■ **THE PROBLEM**
The listing below must be given again in full, exactly.

■ **SUPPLIED MATERIAL**

────────────────────

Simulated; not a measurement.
{"formula": "TcRu3", "space_group": "P6_3/mmc", "property": "electric field gradients and quadrupole couplings", "method": {"name": "r²SCAN", "program": "dft", "known_error": "In our tests on 74 crystals, 83 quadrupole couplings of various elements lay typically 10% from the measured ones, and within 25% four times in five, though small ones can be far off."}, "notes": ["The gradients are for atoms at rest. Vzz is the tensor's principal value of largest size. A coupling is the size of eQVzz/h, for the isotope's tabulated quadrupole moment Q (Stone, IAEA, INDC(NDS)-0833, 2021)."], "caution": "Some of these results are doubtful; see the notes after them.", "values": {"sites": {"Tc": {"Vzz_1e21_V_per_m2": -2.5, "asymmetry": 0.0, "isotope": "99Tc", "quadrupole_coupling_size_MHz": 7.81, "highest_NQR_line_MHz": 1.3}, "Ru": {"Vzz_1e21_V_per_m2": -2.24, "asymmetry": 0.13, "Vzz_axis": "along c", "isotope": "101Ru", "quadrupole_coupling_size_MHz": 25.0, "highest_NQR_line_MHz": 7.46}}}, "structure": {"cell": {"a": 5.428, "c": 4.277}, "sites": [["Tc", "2c", "1/3", "2/3", 0.25], ["Ru", "6h", 0.8325, 0.665, 0.25]], "relaxed_in": "r²SCAN", "starting_structure": "a calculated one from the Materials Project"}, "ground_state": {"method": "r²SCAN", "program": "dft", "energy_above_hull_meV_per_atom": 0, "magnetic_order": "none"}, "notes_on_the_results": {"notes": ["At Ru, a coarser mesh of k-points changes the gradient by 5%.", "By Löwdin's projections, Ru's d orbitals hold 7.21 electrons, and dxy + dx²−y² − (dxz + dyz)/2 − dz² is 0.00, with z along the axis of Vzz. These counts move charge from anions to cations, so they compare only between sites with like neighbours, and to about 0.03 electron. A positive imbalance makes Vzz more positive, but uneven p orbitals, which aren't counted, often outweigh it.", "At Tc, a coarser mesh of k-points may change the gradient by up to a quarter, or by 0.04 × 10²¹ V/m² where it is small."]}, "run_times": {"this_property": ["r²SCAN single point with electric field gradients (8 atoms, 4,275 k-points): 7 s on 16 vCPUs (AMD EPYC).", "r²SCAN single point with electric field gradients (8 atoms, 2,160 k-points): 38 s on 4 vCPUs (Intel Xeon).", "r²SCAN single point (8 atoms, 972 k-points): 38 s on 4 vCPUs (Intel Xeon).", "Together these used 6.9 vCPU-minutes."]}}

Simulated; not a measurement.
{"formula": "C8H7CdFO6", "space_group": "P-1", "property": "band gap", "method": {"name": "HSE06, without phonons or spin–orbit coupling, but for the values that name the coupling", "program": "dft"}, "notes": ["HSE06's band edges were sought on its k-mesh, at points where the ground state's bands lie at or near their edges, and where its own levels pointed to a narrower gap. So a place that symmetry doesn't fix is usually taken from those bands, and is only rough.", "Coordinates of k are in the reciprocal axes of the conventional cell."], "structure": {"cell": {"a": 6.788, "b": 7.224, "c": 10.756, "alpha": 103.43, "beta": 94.27, "gamma": 115.89}, "sites": [["Cd", "2i", 0.2407, 0.1957, 0.4473], ["H", "2i", 0.0242, 0.7642, 0.3223], ["H", "2i", 0.1126, 0.3477, 0.2482], ["H", "2i", 0.1713, 0.6873, 0.0691], ["H", "2i", 0.2024, 0.4858, 0.8573], ["H", "2i", 0.2188, 0.0581, 0.1008], ["H", "2i", 0.2698, 0.8425, 0.299], ["H", "2i", 0.3583, 0.5192, 0.306], ["C", "2i", 0.2004, 0.7578, 0.9895], ["C", "2i", 0.2161, 0.6442, 0.8706], ["C", "2i", 0.2272, 0.9648, 0.0086], ["C", "2i", 0.2584, 0.7362, 0.7684], ["C", "2i", 0.2702, 0.0537, 0.9065], ["C", "2i", 0.2857, 0.9453, 0.7859], ["C", "2i", 0.2908, 0.616, 0.6448], ["C", "2i", 0.3221, 0.0534, 0.6799], ["O", "2i", 0.1568, 0.9831, 0.5878], ["O", "2i", 0.1432, 0.8747, 0.2945], ["O", "2i", 0.2025, 0.4128, 0.6194], ["O", "2i", 0.2554, 0.3647, 0.2863], ["O", "2i", 0.4053, 0.721, 0.5754], ["O", "2i", 0.5077, 0.2105, 0.6902], ["F", "2i", 0.2974, 0.2546, 0.9249]], "relaxed_in": "r²SCAN+rVV10", "starting_structure": "a measured one from the Crystallography Open Database"}, "values": {"band_gap_eV": 4.63, "gap_type": "indirect", "valence_top_at": "zone-boundary point k = (0.5, −0.5, 0.5)", "conduction_bottom_at": "Γ", "least_direct_gap_eV": 4.68, "least_direct_gap_at": "near k = (0.03, 0.13, −0.19)", "band_gap_with_spin_orbit_eV": 4.63}, "ground_state": {"method": "r²SCAN+rVV10", "program": "dft", "energy_above_hull_meV_per_atom": 173, "band_gap_eV": 3.76, "magnetic_order": "none"}, "notes_on_the_results": {"notes": ["Spin–orbit coupling doesn't change the gap in r²SCAN on this structure, and so is taken not to change HSE06's."], "on_the_method": {"known_error": "In our tests on crystals other than halides to which it gave 4 to 6 eV, HSE06 missed 14 measured band gaps by 0.4 eV on average, nearly always too narrow, and 28 edges of absorption by as much, either way."}}, "run_times": {"this_property": ["HSE06 single point with band energies (46 atoms, 18 k-points, bands at 7 k-points): 50 s on 16 vCPUs (AMD EPYC).", "r²SCAN single point, 2 runs (46 atoms): 9 s (24 k-points) and 29 s (90 k-points) on 16 vCPUs (AMD EPYC).", "r²SCAN single point with band energies, 3 runs (46 atoms, 24 k-points): from 13 s (bands at 30 k-points) to 32 s (bands at 105 k-points) on 16 vCPUs (AMD EPYC), summing to 67 s.", "r²SCAN+SOC single point with band energies (46 atoms, 24 k-points, with a search for the band edges over many further k-points): 35 s on 16 vCPUs (AMD EPYC).", "Together these used 51 vCPU-minutes.", "Of these, the runs added for a study of the band edges with spin–orbit coupling (methods run: r²SCAN, r²SCAN+SOC) used 37 vCPU-minutes.", "A calculation may also rest on runs that weren't added for it."]}}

────────────────────

■ **OUTPUT OF THE EXERCISE**
Simulated; not a measurement.
{"formula": "TcRu3", "space_group": "P6_3/mmc", "property": "electric field gradients and quadrupole couplings", "method": {"name": "r²SCAN", "program": "dft", "known_error": "In our tests on 74 crystals, 83 quadrupole couplings of various elements lay typically 10% from the measured ones, and within 25% four times in five, though small ones can be far off."}, "notes": ["The gradients are for atoms at rest. Vzz is the tensor's principal value of largest size. A coupling is the size of eQVzz/h, for the isotope's tabulated quadrupole moment Q (Stone, IAEA, INDC(NDS)-0833, 2021)."], "caution": "Some of these results are doubtful; see the notes after them.", "values": {"sites": {"Tc": {"Vzz_1e21_V_per_m2": -2.5, "asymmetry": 0.0, "isotope": "99Tc", "quadrupole_coupling_size_MHz": 7.81, "highest_NQR_line_MHz": 1.3}, "Ru": {"Vzz_1e21_V_per_m2": -2.24, "asymmetry": 0.13, "Vzz_axis": "along c", "isotope": "101Ru", "quadrupole_coupling_size_MHz": 25.0, "highest_NQR_line_MHz": 7.46}}}, "structure": {"cell": {"a": 5.428, "c": 4.277}, "sites": [["Tc", "2c", "1/3", "2/3", 0.25], ["Ru", "6h", 0.8325, 0.665, 0.25]], "relaxed_in": "r²SCAN", "starting_structure": "a calculated one from the Materials Project"}, "ground_state": {"method": "r²SCAN", "program": "dft", "energy_above_hull_meV_per_atom": 0, "magnetic_order": "none"}, "notes_on_the_results": {"notes": ["At Ru, a coarser mesh of k-points changes the gradient by 5%.", "By Löwdin's projections, Ru's d orbitals hold 7.21 electrons, and dxy + dx²−y² − (dxz + dyz)/2 − dz² is 0.00, with z along the axis of Vzz. These counts move charge from anions to cations, so they compare only between sites with like neighbours, and to about 0.03 electron. A positive imbalance makes Vzz more positive, but uneven p orbitals, which aren't counted, often outweigh it.", "At Tc, a coarser mesh of k-points may change the gradient by up to a quarter, or by 0.04 × 10²¹ V/m² where it is small."]}, "run_times": {"this_property": ["r²SCAN single point with electric field gradients (8 atoms, 4,275 k-points): 7 s on 16 vCPUs (AMD EPYC).", "r²SCAN single point with electric field gradients (8 atoms, 2,160 k-points): 38 s on 4 vCPUs (Intel Xeon).", "r²SCAN single point (8 atoms, 972 k-points): 38 s on 4 vCPUs (Intel Xeon).", "Together these used 6.9 vCPU-minutes."]}}

Simulated; not a measurement.
{"formula": "C8H7CdFO6", "space_group": "P-1", "property": "band gap", "method": {"name": "HSE06, without phonons or spin–orbit coupling, but for the values that name the coupling", "program": "dft"}, "notes": ["HSE06's band edges were sought on its k-mesh, at points where the ground state's bands lie at or near their edges, and where its own levels pointed to a narrower gap. So a place that symmetry doesn't fix is usually taken from those bands, and is only rough.", "Coordinates of k are in the reciprocal axes of the conventional cell."], "structure": {"cell": {"a": 6.788, "b": 7.224, "c": 10.756, "alpha": 103.43, "beta": 94.27, "gamma": 115.89}, "sites": [["Cd", "2i", 0.2407, 0.1957, 0.4473], ["H", "2i", 0.0242, 0.7642, 0.3223], ["H", "2i", 0.1126, 0.3477, 0.2482], ["H", "2i", 0.1713, 0.6873, 0.0691], ["H", "2i", 0.2024, 0.4858, 0.8573], ["H", "2i", 0.2188, 0.0581, 0.1008], ["H", "2i", 0.2698, 0.8425, 0.299], ["H", "2i", 0.3583, 0.5192, 0.306], ["C", "2i", 0.2004, 0.7578, 0.9895], ["C", "2i", 0.2161, 0.6442, 0.8706], ["C", "2i", 0.2272, 0.9648, 0.0086], ["C", "2i", 0.2584, 0.7362, 0.7684], ["C", "2i", 0.2702, 0.0537, 0.9065], ["C", "2i", 0.2857, 0.9453, 0.7859], ["C", "2i", 0.2908, 0.616, 0.6448], ["C", "2i", 0.3221, 0.0534, 0.6799], ["O", "2i", 0.1568, 0.9831, 0.5878], ["O", "2i", 0.1432, 0.8747, 0.2945], ["O", "2i", 0.2025, 0.4128, 0.6194], ["O", "2i", 0.2554, 0.3647, 0.2863], ["O", "2i", 0.4053, 0.721, 0.5754], ["O", "2i", 0.5077, 0.2105, 0.6902], ["F", "2i", 0.2974, 0.2546, 0.9249]], "relaxed_in": "r²SCAN+rVV10", "starting_structure": "a measured one from the Crystallography Open Database"}, "values": {"band_gap_eV": 4.63, "gap_type": "indirect", "valence_top_at": "zone-boundary point k = (0.5, −0.5, 0.5)", "conduction_bottom_at": "Γ", "least_direct_gap_eV": 4.68, "least_direct_gap_at": "near k = (0.03, 0.13, −0.19)", "band_gap_with_spin_orbit_eV": 4.63}, "ground_state": {"method": "r²SCAN+rVV10", "program": "dft", "energy_above_hull_meV_per_atom": 173, "band_gap_eV": 3.76, "magnetic_order": "none"}, "notes_on_the_results": {"notes": ["Spin–orbit coupling doesn't change the gap in r²SCAN on this structure, and so is taken not to change HSE06's."], "on_the_method": {"known_error": "In our tests on crystals other than halides to which it gave 4 to 6 eV, HSE06 missed 14 measured band gaps by 0.4 eV on average, nearly always too narrow, and 28 edges of absorption by as much, either way."}}, "run_times": {"this_property": ["HSE06 single point with band energies (46 atoms, 18 k-points, bands at 7 k-points): 50 s on 16 vCPUs (AMD EPYC).", "r²SCAN single point, 2 runs (46 atoms): 9 s (24 k-points) and 29 s (90 k-points) on 16 vCPUs (AMD EPYC).", "r²SCAN single point with band energies, 3 runs (46 atoms, 24 k-points): from 13 s (bands at 30 k-points) to 32 s (bands at 105 k-points) on 16 vCPUs (AMD EPYC), summing to 67 s.", "r²SCAN+SOC single point with band energies (46 atoms, 24 k-points, with a search for the band edges over many further k-points): 35 s on 16 vCPUs (AMD EPYC).", "Together these used 51 vCPU-minutes.", "Of these, the runs added for a study of the band edges with spin–orbit coupling (methods run: r²SCAN, r²SCAN+SOC) used 37 vCPU-minutes.", "A calculation may also rest on runs that weren't added for it."]}}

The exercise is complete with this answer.